- **Task directions**
Please list every percentage given in the article on home affordability below, in order of appearance.

A recent Redfin report highlights the income gap between the average homeowner and renter, emphasizing that home affordability is out of reach for many Americans. The data found that homeowners needed to earn a little over $50,000 more than renters, which comes to a difference of 81.8%.
Breaking this down even further, to make ends meet when it comes to affording a median-priced house that’s on the market, about $116,633 a year is needed. In contrast, making a living of $64,160 is necessary if renting a typical apartment. The graph below presents a good visual when it comes to the required income difference and makes it obvious that the gap between the two is large enough to sway Americans away from homeownership.
The Gap Between Homeowner vs Renter Required Earnings Has Been Widening
The earnings needed to be able to afford a house are up 5% year over year. In fact, last year’s readings came in lower, with $110,808 being the magic number for homeownership and $64,000 for renters. Only a few years back, though, in 2021, the earning requirements were drastically different, with a $63,925 yearly income needed to afford a home and $54,520 to rent, a gap of only 17.3%.
Related Article: Renting More Affordable Than Buying Indicating Financial Security for Investors
In some locations, the current income gap for shelter is much larger, making home affordability almost impossible for the average worker. Take San Jose, CA, for example, where a yearly income of $408,557 is needed to afford a home, which is 208% higher than what’s required to rent.

- **Record set**

Relaxed point defects in Hf2Lu2O7 (Cm)

Each is one defect in a periodic cell, named by the atoms that it adds and removes. Nearby atoms may have rearranged, and its site needn't be the most stable one. Unless it was free, the lattice is the bulk crystal's, which may come from another functional.

N in place of one O atom (Hf16Lu16NO55, charge +1), loosely relaxed in r2SCAN:
88
Lattice="-10.2744 0 -0.0085 -5.0315 7.3611 7.1771 5.0315 7.3611 -7.1771" pbc="T T T"
O -1.413 7.362 -5.556
Lu 2.638 5.616 -5.341
O -6.036 7.371 -5.268
O 1.387 7.383 -5.338
Lu 2.659 9.131 -5.338
O -3.962 5.796 -3.699
Lu -0.051 7.391 -3.726
O -3.953 8.91 -3.717
O 1.175 5.278 -3.637
O 1.193 9.461 -3.626
O -1.391 9.198 -3.433
Hf -0.092 3.708 -3.269
O -6.52 5.414 -3.335
O -1.397 5.622 -3.349
Hf -5.278 7.359 -3.319
O -6.503 9.326 -3.313
Hf -0.111 11.017 -3.268
O -4.041 3.689 -1.938
Hf -2.853 5.472 -1.914
O 1.176 7.371 -1.862
Hf -2.815 9.246 -1.947
O -4.042 11.061 -1.921
Hf -2.746 2.007 -1.786
Hf -7.895 5.62 -1.815
Hf -7.881 9.108 -1.811
Hf -2.764 12.744 -1.784
O -8.773 3.631 -1.696
O -6.604 7.358 -1.711
O -3.861 7.361 -1.729
O -8.793 11.084 -1.686
O -1.414 3.838 -1.586
O -1.408 10.879 -1.574
N -1.537 8.103 -0.699
O -1.63 6.577 -0.566
O -1.327 1.493 -0.37
O -6.49 2.268 -0.391
O -6.564 12.357 -0.412
O -1.321 13.229 -0.365
O -6.547 5.126 -0.34
O -6.472 9.517 -0.306
Hf -10.27 0.011 0
Hf -5.115 3.73 -0.007
Hf -5.112 11.045 -0.004
Lu -4.953 0.094 0.07
O -8.954 1.554 0.147
O -3.836 2.108 0.147
Lu -10.106 3.49 0.063
O -3.772 5.244 0.106
O -9.122 5.636 0.096
Hf -10.096 7.401 0.073
Lu -5.101 7.522 0.058
O -9.058 9.079 0.136
O -3.806 9.467 0.113
Lu -10.119 11.279 0.064
O -3.866 12.664 0.147
O -8.952 13.196 0.163
O -1.354 3.735 1.601
O -1.369 11 1.599
O -6.578 7.37 1.679
Lu -7.456 1.95 1.762
O -8.773 3.655 1.804
Lu -7.495 5.381 1.814
Lu -2.43 5.647 1.846
O -3.739 7.366 1.787
Lu -2.408 9.069 1.825
Lu -7.496 9.367 1.848
O -8.786 11.085 1.807
Lu -7.457 12.792 1.791
O -5.841 3.713 1.921
O -11.029 7.36 1.945
O -5.853 11.059 1.942
Lu -10.214 3.729 3.374
Lu -5.109 7.357 3.411
Lu -10.234 11.009 3.373
O -3.858 5.267 3.495
O -8.974 5.794 3.507
O -8.979 8.945 3.509
O -3.855 9.469 3.484
O -11.552 5.46 3.83
O -11.55 9.255 3.835
O -6.411 5.517 3.901
Hf -10.244 7.363 3.871
O -6.404 9.206 3.896
Hf -12.898 5.644 5.339
O -3.911 7.367 5.262
Hf -12.892 9.071 5.347
O -11.54 7.344 5.518
O -8.596 7.374 5.514

N in place of one O atom (Hf16Lu16NO55, charge +3), loosely relaxed in r2SCAN:
88
Lattice="-10.2744 0 -0.0085 -5.0315 7.3611 7.1771 5.0315 7.3611 -7.1771" pbc="T T T"
Lu 2.698 5.584 -5.361
O 1.448 7.33 -5.392
O -1.387 7.446 -5.447
Lu 2.621 9.109 -5.379
O -5.996 7.339 -5.296
Lu 0.065 7.182 -3.756
O 1.216 5.245 -3.664
O -3.931 5.828 -3.698
O -3.855 8.945 -3.691
O 1.022 9.433 -3.619
O -1.379 5.481 -3.388
O -6.541 9.301 -3.389
Hf -0.146 3.706 -3.251
O -6.478 5.421 -3.314
Hf -5.279 7.374 -3.329
Hf 0.006 11.192 -3.31
O -1.393 8.167 -2.408
O -4.072 3.699 -1.922
Hf -2.858 5.46 -1.948
O 1.2 7.312 -1.856
O -1.472 10.787 -1.855
O -4.144 11.107 -1.936
Hf -2.786 1.997 -1.788
Hf -7.864 5.606 -1.809
Hf -7.898 9.111 -1.845
Hf -3.022 9.301 -1.817
Hf -2.779 12.739 -1.837
O -8.839 3.666 -1.689
O -6.61 7.388 -1.719
O -3.921 7.354 -1.68
O -8.733 11.153 -1.729
O -1.468 3.826 -1.554
N -1.404 8.054 -1.023
O -1.571 6.598 -0.657
O -1.362 1.479 -0.356
O -6.615 2.438 -0.423
O -6.55 9.689 -0.403
O -1.267 13.14 -0.443
O -6.455 5.225 -0.278
O -6.427 12.61 -0.313
Hf -5.11 3.665 0.015
Hf -5.13 11.052 0.007
Lu -10.08 11.255 0.03
O -8.987 1.541 0.118
O -3.894 2.057 0.121
Lu -10.172 3.456 0.053
O -3.775 5.239 0.12
O -9.051 5.655 0.132
Lu -5.173 7.096 0.056
Hf -10.033 7.353 0.09
O -9.079 9.078 0.088
O -3.7 9.578 0.111
O -3.784 12.625 0.125
O -8.926 13.205 0.145
Lu -4.967 14.583 0.077
Lu -7.539 1.948 1.642
O -1.414 3.761 1.594
O -1.323 10.981 1.563
O -6.624 7.375 1.669
O -3.76 7.405 1.733
O -8.835 3.652 1.786
Lu -2.411 5.707 1.838
Lu -7.484 9.379 1.803
O -8.772 11.105 1.764
Lu -7.462 12.823 1.797
Lu -7.526 5.367 1.864
O -11.06 7.43 1.878
Lu -2.469 9.137 1.905
O -5.847 11.027 1.926
O -5.898 3.596 1.992
Lu -10.208 11 3.347
Lu -10.274 3.755 3.351
Lu -5.121 7.43 3.384
O -3.829 5.361 3.458
O -8.99 5.806 3.48
O -8.977 8.969 3.498
O -3.866 9.466 3.512
O -11.546 5.537 3.836
O -11.555 9.287 3.822
O -6.388 5.593 3.879
Hf -10.249 7.407 3.871
O -6.416 9.237 3.897
O -3.91 7.374 5.247
Hf -12.928 9.116 5.317
Hf -12.846 5.731 5.396
O -8.638 7.35 5.493
O -11.541 7.446 5.527
Hf -5.057 7.337 7.139

N in place of one O atom (Hf16Lu16NO55, atomic moments summing to 0.8 μB), loosely relaxed in r2SCAN:
88
Lattice="-10.2744 0 -0.0085 -5.0315 7.3611 7.1771 5.0315 7.3611 -7.1771" pbc="T T T"
O -1.492 7.38 -5.571
Lu 2.66 5.615 -5.352
O 1.347 7.337 -5.396
Lu 2.626 9.074 -5.395
O -6.011 7.352 -5.26
Lu -0.079 7.393 -3.807
O 1.181 5.264 -3.696
O -3.933 5.724 -3.684
O -3.98 8.93 -3.701
O 1.154 9.481 -3.685
O -6.512 5.394 -3.353
O -1.414 9.14 -3.38
Hf -0.097 3.682 -3.308
O -1.364 5.598 -3.313
Hf -5.179 7.297 -3.344
O -6.561 9.258 -3.288
Hf -0.107 11.057 -3.324
O -4.028 3.664 -1.925
Hf -7.909 5.674 -1.869
O 1.05 7.363 -1.922
Hf -2.773 9.285 -1.851
O -4.03 11.037 -1.922
Hf -2.777 1.922 -1.84
Hf -2.727 5.358 -1.802
Hf -7.977 9.127 -1.796
Hf -2.748 12.738 -1.819
O -1.426 3.626 -1.682
O -8.832 3.714 -1.707
O -3.588 7.305 -1.707
N -6.518 7.428 -1.708
O -1.434 11.001 -1.693
O -8.835 11.1 -1.687
O -1.49 1.295 -0.403
O -6.632 2.428 -0.436
O -6.429 5.268 -0.445
O -1.471 8.662 -0.413
O -6.653 9.795 -0.393
O -6.445 12.576 -0.363
O -1.305 13.192 -0.363
O -1.305 5.805 -0.334
Hf -0.005 0.032 -0.007
Hf -5.139 3.681 -0.032
Lu -10.162 3.852 0.046
Lu -4.972 7.234 0.04
Hf -0.009 7.364 -0.007
Hf -5.14 11.02 -0.014
Lu -10.189 11.258 0.033
Lu -5.029 14.541 0.041
O -9.046 1.624 0.116
O -3.922 2.079 0.14
O -3.812 5.244 0.141
O -8.947 5.795 0.122
O -9.028 8.939 0.13
O -3.922 9.401 0.106
O -3.818 12.601 0.135
O -8.954 13.179 0.148
O -1.366 3.638 1.644
O -6.48 7.382 1.606
O -1.38 11.022 1.609
Lu -7.53 1.978 1.753
O -8.811 3.713 1.785
Lu -7.51 5.448 1.816
Lu -2.362 5.6 1.834
O -3.641 7.337 1.798
Lu -2.379 9.077 1.761
Lu -7.522 9.321 1.759
O -8.814 11.054 1.753
Lu -7.495 12.771 1.816
O -5.905 3.724 1.902
O -11.03 7.339 1.924
O -5.886 11.052 1.924
Lu -10.229 3.642 3.387
Lu -5.082 7.379 3.374
Lu -10.221 11 3.365
O -3.848 5.26 3.491
O -8.983 5.783 3.489
O -9.002 8.924 3.485
O -3.864 9.472 3.483
O -6.435 9.118 3.823
O -11.575 9.269 3.803
O -11.54 5.434 3.87
O -6.406 5.614 3.861
Hf -10.269 7.357 3.864
O -3.927 7.367 5.258
Hf -12.953 9.121 5.321
Hf -12.908 5.67 5.366
O -8.702 7.325 5.491
O -11.601 7.417 5.494

N in place of one O atom (Hf16Lu16NO55, charge +2, atomic moments summing to 0.7 μB), loosely relaxed in r2SCAN:
88
Lattice="-10.2744 0 -0.0085 -5.0315 7.3611 7.1771 5.0315 7.3611 -7.1771" pbc="T T T"
O -1.409 7.36 -5.559
Lu 2.637 5.615 -5.344
O -6.043 7.372 -5.271
O 1.396 7.381 -5.349
Lu 2.657 9.134 -5.332
O -3.979 5.788 -3.718
Lu -0.036 7.364 -3.748
O -3.973 8.922 -3.738
O 1.174 5.287 -3.626
O 1.189 9.447 -3.618
O -1.408 5.6 -3.371
O -1.396 9.16 -3.399
Hf -0.107 3.729 -3.251
O -6.522 5.411 -3.333
Hf -5.296 7.356 -3.329
O -6.506 9.332 -3.309
Hf -0.112 11.002 -3.251
Hf -2.891 5.451 -1.964
Hf -2.886 9.287 -1.999
O -4.058 3.682 -1.945
O -4.064 11.068 -1.936
Hf -2.749 2.007 -1.78
Hf -7.889 5.62 -1.816
O 1.146 7.374 -1.84
Hf -7.882 9.105 -1.809
Hf -2.766 12.748 -1.779
O -8.776 3.643 -1.675
O -6.621 7.357 -1.723
O -3.861 7.365 -1.746
O -8.803 11.07 -1.668
O -1.426 3.858 -1.577
O -1.431 10.88 -1.582
O -1.546 6.67 -0.75
N -1.499 8.055 -0.821
O -1.31 1.506 -0.372
O -6.473 2.283 -0.377
O -6.557 12.324 -0.413
O -1.315 13.224 -0.362
O -6.514 5.153 -0.333
O -6.433 9.49 -0.303
Hf -10.27 0.01 0
Hf -5.098 3.744 0
Lu -5.115 7.51 0.049
Hf -5.096 11.03 -0.002
Lu -4.949 0.106 0.071
O -3.824 2.117 0.147
Lu -10.117 3.465 0.069
O -3.704 5.256 0.076
O -9.094 5.649 0.129
Hf -10.033 7.379 0.14
O -3.722 9.447 0.076
Lu -10.135 11.293 0.069
O -3.859 12.656 0.14
O -8.941 1.545 0.156
O -9.024 9.051 0.159
O -8.946 13.196 0.156
O -1.365 3.747 1.606
O -1.381 10.988 1.604
O -6.582 7.37 1.685
Lu -7.446 1.948 1.763
O -8.77 3.654 1.801
Lu -7.48 5.374 1.83
O -3.757 7.371 1.796
O -8.785 11.083 1.795
Lu -7.449 12.785 1.769
O -5.822 3.707 1.935
Lu -2.473 5.63 1.908
O -11.084 7.379 1.906
Lu -2.467 9.107 1.928
Lu -7.484 9.37 1.859
O -5.828 11.046 1.941
Lu -10.227 3.75 3.356
Lu -5.129 7.36 3.427
Lu -10.236 10.996 3.357
O -3.867 5.261 3.529
O -8.988 5.805 3.497
O -8.99 8.939 3.497
O -3.868 9.474 3.527
O -11.559 5.486 3.832
O -6.416 5.518 3.904
Hf -10.255 7.367 3.881
O -11.555 9.248 3.854
O -6.409 9.218 3.904
O -3.909 7.37 5.269
Hf -12.901 5.644 5.36
Hf -12.89 9.073 5.382
O -11.539 7.343 5.541
O -8.602 7.38 5.508

N in place of one O atom (Hf16Lu16NO55, charge -1), relaxed in r2SCAN:
88
Lattice="-10.2744 0 -0.0085 -5.0315 7.3611 7.1771 5.0315 7.3611 -7.1771" pbc="T T T"
Lu 0.015 7.328 -7.116
O -1.472 7.369 -5.552
Lu 2.672 5.643 -5.392
O 1.361 7.369 -5.377
Lu 2.659 9.096 -5.389
O -6.01 7.355 -5.26
Lu -0.063 7.384 -3.785
O -3.995 8.906 -3.772
O 1.175 5.26 -3.702
O -3.964 5.76 -3.684
O 1.171 9.492 -3.684
O -6.535 9.278 -3.352
Hf -0.075 3.694 -3.319
O -6.526 5.443 -3.343
O -1.382 5.63 -3.322
Hf -5.214 7.362 -3.328
O -1.409 9.138 -3.346
Hf -0.092 11.061 -3.314
O -4.02 3.678 -1.916
O 1.128 7.358 -1.929
O -4.013 11.033 -1.9
Hf -2.755 1.953 -1.814
Hf -2.737 5.395 -1.817
Hf -7.883 5.649 -1.826
Hf -7.877 9.084 -1.834
Hf -2.758 12.782 -1.839
O -8.783 3.701 -1.708
O -1.416 3.673 -1.713
O -6.528 7.376 -1.683
O -3.617 7.356 -1.701
Hf -2.684 9.312 -1.745
O -1.42 11.1 -1.71
O -8.826 11.029 -1.647
O -1.421 1.449 -0.356
O -6.55 2.288 -0.393
O -6.501 5.119 -0.396
O -1.359 5.868 -0.354
O -6.552 9.7 -0.431
O -6.507 12.492 -0.352
O -1.431 13.39 -0.416
N -1.317 8.869 -0.317
Hf -0.003 0.016 -0.008
Lu -10.144 3.747 0.038
Hf -5.141 3.677 -0.01
Lu -4.973 7.31 0.048
Hf -0.024 7.358 0.012
Lu -10.246 10.718 0.027
Hf -5.129 11.039 -0.009
O -9.029 1.644 0.103
O -3.894 2.069 0.14
O -3.851 5.27 0.147
O -8.976 5.74 0.109
O -3.862 12.646 0.135
O -8.909 8.848 0.169
O -3.921 9.406 0.162
O -8.93 13.251 0.155
O -1.351 3.677 1.636
O -6.478 7.37 1.597
O -1.385 11.06 1.645
O -8.821 11.027 1.737
Lu -7.528 1.951 1.79
O -8.795 3.699 1.791
Lu -7.508 5.426 1.787
Lu -2.36 5.611 1.849
O -3.646 7.339 1.807
Lu -2.368 9.079 1.783
Lu -7.493 9.311 1.806
Lu -7.525 12.773 1.784
O -5.889 3.699 1.921
O -5.896 11.036 1.934
O -11.029 7.302 1.953
Lu -10.206 3.655 3.395
Lu -5.082 7.368 3.384
Lu -10.215 11.053 3.362
O -3.851 5.253 3.521
O -8.993 5.792 3.494
O -8.999 8.938 3.476
O -3.867 9.472 3.5
O -6.424 5.636 3.82
O -11.557 9.283 3.832
O -11.556 5.402 3.891
Hf -10.27 7.365 3.878
O -6.429 9.088 3.853
O -3.932 7.373 5.254
Hf -12.937 9.095 5.347
Hf -12.941 5.635 5.412
O -11.608 7.371 5.496
O -8.71 7.373 5.485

- **Exercise result**
81.8%, 5%, 17.3%, 208%